Court voids San Francisco's 3,995 same-sex marriages
SAN FRANCISCO - The California Supreme Court voided the nearly 4,000 same-sex marriages sanctioned in San Francisco earlier this year, a move that will likely spur a new round of litigation about whether California's Constitution allows the weddings.
The seven justices on Thursday all said Mayor Gavin Newsom's decision to issue the licenses and perform the ceremonies violated a 1977 state law that defines marriage as a union between a man and woman.
The justices separately decided with a 5-2 vote to nullify the 3,995 marriages performed between Feb. 12 and March 11, when the court halted the weddings.
The court focused its ruling on the limits of local government authority, and did not resolve whether the California Constitution would permit a same-sex marriage. That question will have to wait as a flurry of lawsuits and countersuits over the gay weddings rise through the state's courts.
Chief Justice Ronald George, writing for the majority, noted that Thursday's ruling doesn't address "the substantive legal rights of same-sex couples." Instead, it insists that local officials can't legislate state law from city halls or county government centers.

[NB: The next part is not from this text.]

With DFT-PBEsol, we obtain for CoNiIn₁₂ (I4/mmm) (+1.5% biaxial strain in the (110) plane) a near-Fermi-level density of states (DOS, window half-width ≈ 0.4 eV) of 0.565 states/eV per atom and an average in-plane normal stress (+ tensile, − compressive) of 0.900 GPa. With DFT-HSE06, we obtain for MgFe2B2 (I4/mmm) a near-Fermi-level density of states (DOS, window half-width ≈ 0.4 eV) of 0.198 states/eV per atom and a highest spin moment of any atom of 2.026 Bohr magnetons. With DFT-r2SCAN, we obtain for Mn₂Rh₅Cu (I4/mmm) (remark: not the ground state) a near-Fermi-level density of states (DOS, window half-width ≈ 0.4 eV) of 1.050 states/eV per atom, a degree of spin polarisation around EF of -6.18 % and a highest spin moment of any atom of 3.651 Bohr magnetons. With optB86b-vdW, we obtain for manganese aluminum (Imma) (spins ferromagnetic) a near-Fermi-level density of states (DOS, window half-width ≈ 0.4 eV) of 0.905 states/eV per atom, a degree of spin polarisation around EF of -39.22 % and a highest spin moment of any atom of 1.798 Bohr magnetons. As measured, MnAl (τ, P4/mmm) has an ordered moment of 1.94 μB (for Mn). With DFT-r2SCAN, we obtain for Sr2Cr3As2O2 (I4/mmm) (spins alternating (100) planes) a near-Fermi-level density of states (DOS, window half-width ≈ 0.4 eV) of 0.353 states/eV per atom and a highest spin moment of any atom of 3.253 Bohr magnetons. Experiment gives Sr2Cr3As2O2 (I4/mmm) an ordered moment of 2.68 μB (for Cr, neutron powder diffraction). With HSE06+D3(BJ), we obtain for C₁₄H₈AuSb₆O₂ (P1̄) (at 3 GPa) a near-Fermi-level density of states (DOS, window half-width ≈ 0.4 eV) of 0.075 states/eV per atom. With DFT-r2SCAN, we obtain for FeCo₄Pt₆Zn (Pmm2) a near-Fermi-level density of states (DOS, window half-width ≈ 0.4 eV) of 0.696 states/eV per atom, a degree of spin polarisation around EF of -57.36 % and a highest spin moment of any atom of 3.269 Bohr magnetons. With DFT-r2SCAN, we obtain for CrWN2 (Cm) (-0.75% biaxial strain in the (001) plane) a near-Fermi-level density of states (DOS, window half-width ≈ 0.4 eV) of 0.356 states/eV per atom and a highest spin moment of any atom of 2.864 Bohr magnetons. Calculations on Pd₃Au₈ (C2/m) with DFT-PBEsol yield a near-Fermi-level density of states (DOS, window half-width ≈ 0.4 eV) of 0.316 states/eV per atom. With SOGGA, we obtain for Sn₄Zn₂S₃Se₃ (C2/m) (at 6 GPa) a near-Fermi-level density of states (DOS, window half-width ≈ 0.4 eV) of 0.197 states/eV per atom. With DFT-r2SCAN, we obtain for CoPtNi3Al5 (P4mm) (P4mm order with 18% unlike pairs) a near-Fermi-level density of states (DOS, window half-width ≈ 0.4 eV) of 0.441 states/eV per atom. Calculations on niobium carbide (Immm) with HISS yield a near-Fermi-level density of states (DOS, window half-width ≈ 0.4 eV) of 0.270 states/eV per atom. Calculations on ScSb₂ (P4/nmm) with AM05 yield a near-Fermi-level density of states (DOS, window half-width ≈ 0.4 eV) of 0.574 states/eV per atom. With MS-B86bl, we obtain for NbPdSi (Pnma) (+2.4% biaxial strain in the (010) plane) a near-Fermi-level density of states (DOS, window half-width ≈ 0.4 eV) of 0.536 states/eV per atom. Calculations on C₁₀H₁₂Cl₂AuN₄O₂ (P1̄) with DFT-r2SCAN (remark: doubtful: a missing or small moment may come from starting with too little spin, or none) yield a near-Fermi-level density of states (DOS, window half-width ≈ 0.4 eV) of 0.088 states/eV per atom. Calculations on MoCo (Pmma) with r2SCAN+SOC yield a near-Fermi-level density of states (DOS, window half-width ≈ 0.4 eV) of 0.933 states/eV per atom.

Anti-gay-marriage groups hailed the ruling.
"Instead of helping his cause, Mayor Newsom has set back the same-sex marriage agenda and laid the foundation for the pro-marriage movement to once and for all win this battle to preserve traditional marriage," said Mathew Staver, who represents Campaign for California Families in its lawsuit.
Attorney General Bill Lockyer, who challenged the city's gay marriages directly to the Supreme Court, said that he regards it "as a ruling that simply says rule of law, rule of law, rule of law. That's how we govern our society."
But Newsom was defiant at a news conference at City Hall, where he appeared with city officials, many of them gay and lesbian, and spoke to a number of couples who he had allowed to get married. He said his "heart was heavy" that the marriages were voided, but vowed to carry on the city's constitutional challenge.
The justices said when they agreed to hear the case that they would entertain a challenge arguing that gays should be treated the same as heterosexual couples under the California Constitution, if ever such a lawsuit reached the high court.
Gay and lesbian couples immediately took up their invitation, were countersued, and the cases were consolidated. Legal briefs are due in September, and the Supreme Court won't likely hear the case for another year.
The wedding marches have prompted several anti-gay marriage efforts in statehouses and ballot boxes nationwide. Missouri voters this month endorsed a state constitutional amendment banning same-sex marriage.
Louisiana residents are to vote on the same issue Sept. 18. Arkansas, Georgia, Kentucky, Mississippi, Montana, Oklahoma, Oregon and Utah are to vote Nov. 2. Initiatives are pending in Michigan, North Dakota and Ohio.